On July 13th 2016 China’s Ministry of Environmental Protection (MEP) released a notification detailing the abolishment of several environmental regulations and support documents. The most notable one is the Environmental Management Registration of Hazardous Chemicals (Trial), a.k.a. MEP Order 22, which was published in Oct 2012, entered into force on Mar 1st 2013 and was just revised in Oct 2015.

MEP Order 22 was enacted in order to collect information about hazardous chemicals, assess their risks to human health and the environment and prevent or reduce potential hazards. However, although MEP tried hard to push MEP Order 22 and held a lot of seminars and trainings, the implementation has been slow since the start, due to the absence of some supporting documents and resistance from industry.

Industry was critical that the Order required submission and generation of too much data with prohibitively excessive technical requirements and was wasteful in terms of resources. As a result, MEP released a revised version in Oct 2015, simplified the registration application form, reduced some supervision requirements and gave up the supervision on the export and import of hazardous chemicals. However, earlier this year the State Council cancelled the approval and issuance system of the environmental management registration for the production and use of the hazardous chemicals, which was the core content of the MEP Order 22 spelling the end for MEP Order 22.

China has been trying to figure out the best methods to regulate hazardous chemicals and protect the environment and human health, while not hurting the economy too much. MEP Order 22 was only one part of a much larger plan to address these important issues. According to Tao Bie, the vice director of the Department of Policies, Laws and Regulations of MEP, currently the management mode of the hazardous chemicals is “under adjustment”.
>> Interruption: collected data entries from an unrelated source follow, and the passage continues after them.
Simulation summary

We ran HSE06 hybrid DFT on Rb4KNaAs2 [P-6m2] and found that its volume is 38.7 Å^3/atom. We ran HSE06 hybrid DFT on a (010) film of Pd6AuZn2 (about 11 Å thick ({001} on the underlying tetragonal axes), with Cu for the outermost Pd) and found that its theoretical electronic band gap is 0.00 eV. We ran MACE-MPA-0 (machine-learned potential) on Pt6CoFe [No. 225] and found that its K0 is 249 GPa. When the (11-20) Pt3TiSi6 surface [No. 156] (3.8 Å thick film) is calculated with r2SCAN meta-GGA (remark: doubtful: the average over energy may be far from the value at the Fermi level itself, and can even change the other way), the near-Fermi-level density of states (DOS, window half-width ≈ 0.2 eV) is 0.413 states/eV per atom. We ran HSE06 hybrid DFT on neutral antisite Ta on the Li sublattice (Ta_{Li}) in TaSr3LiO6 [No. 167] (supercell size: 44 atoms) and found that its theoretical largest energy gap near the Fermi level is 3.420 eV, its theoretical gap between the highest occupied and lowest unoccupied levels is 1.114 eV, its net spin magnetisation per cell is 2 Bohr magnetons and its largest single-site spin moment (m_max) is 0.678 Bohr magnetons. When the (010) BiInCuCo surface [No. 26] (5.5 Å thick film) is calculated with vdW-DF2, the vacuum work function is 4.44 eV. We ran r2SCAN+SOC on AlGa4P3As2 [No. 160] (remark: doubtful) and found that its conduction-band effective mass is 0.20 m_0. When ZnCoIrY2 [No. 44] is calculated with r2SCAN meta-GGA, the near-Fermi-level density of states (DOS, window half-width ≈ 0.4 eV) is 0.619 states/eV per atom. When the (001) HgTl2SiTe4 surface [No. 121] (7.0 Å thick film) is calculated with HISS (remark: doubtful), the vacuum work function is 5.42 eV. We ran OFR2 on Cd2Pd5Ag [No. 139] (remark: doubtful: it includes the strain energy of another functional's geometry) and found that its formation energy per atom is -0.24 eV per atom. When In replacing Ir (In_{Ir}) in Ir3Ca5O12 [No. 189] (1 of 6 replaced) is calculated with r2SCAN+rVV10, the near-Fermi-level density of states (DOS, window half-width ≈ 0.4 eV) is 0.546 states/eV per atom. We ran SCAN+rVV10 on neutral N at an interstitial site (N_{i}) in Zn3IrHf4 [No. 47] (32-atom supercell, referenced to the pure elements) (remark: doubtful: it includes the strain energy of another functional's geometry) and found that its defect formation enthalpy ΔHf is -2.19 eV.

BaCaBi2S4F2, two-dimensional (2D) nanosheet
functional: DFT (r2SCAN)
remark: doubtful: the cell and its end members may not have kept one structure
energy of mixing from CaBiS2F and BaBiS2F as such sheets: 13.59 meV/atom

Computed values

Task: estimate the r²SCAN+rVV10 result for a surface N atom (bonded to 3 Ga, and to Si of the adsorbate; 0.2 Å above the adsorbate-free surface's top heavy atom) beside reacted SiMe3Cl (split into C2H6ClSi (on Ga and N) and CH3 (on Ga)) on clean (101̄0) surface of GaN (coverage = 1.01/nm2) (remark: other products may be lower).
Answer: shortest bond length N-Ga 2.00 Å, longest bond length N-Ga 2.07 Å and bond length N-Si (to the adsorbate) 1.73 Å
First-principles data

At the DFT-r2SCAN level, an O vacancy with added S near the interface of amorphous SiO2 on amorphous InGaZnO4 (model 2) (3.2 Å into the amorphous InGaZnO4 from interface 1) (remark: one site in one model; shallow levels aren't counted) shows a most stable charge state over the full EF range of the a-InGaZnO4 bandgap of 0.00 e.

However he didn’t give much information about the future direction and industry is left anxiously waiting for further management regulations, especially enterprises that have already completed part of the environmental management registration. The authorities are now carrying out a general investigation of enterprises that manufacture or use hazardous chemicals. The investigation could be preliminary work for development of future legislation which MEP would hope is more acceptable and practical for both the industry and the authorities.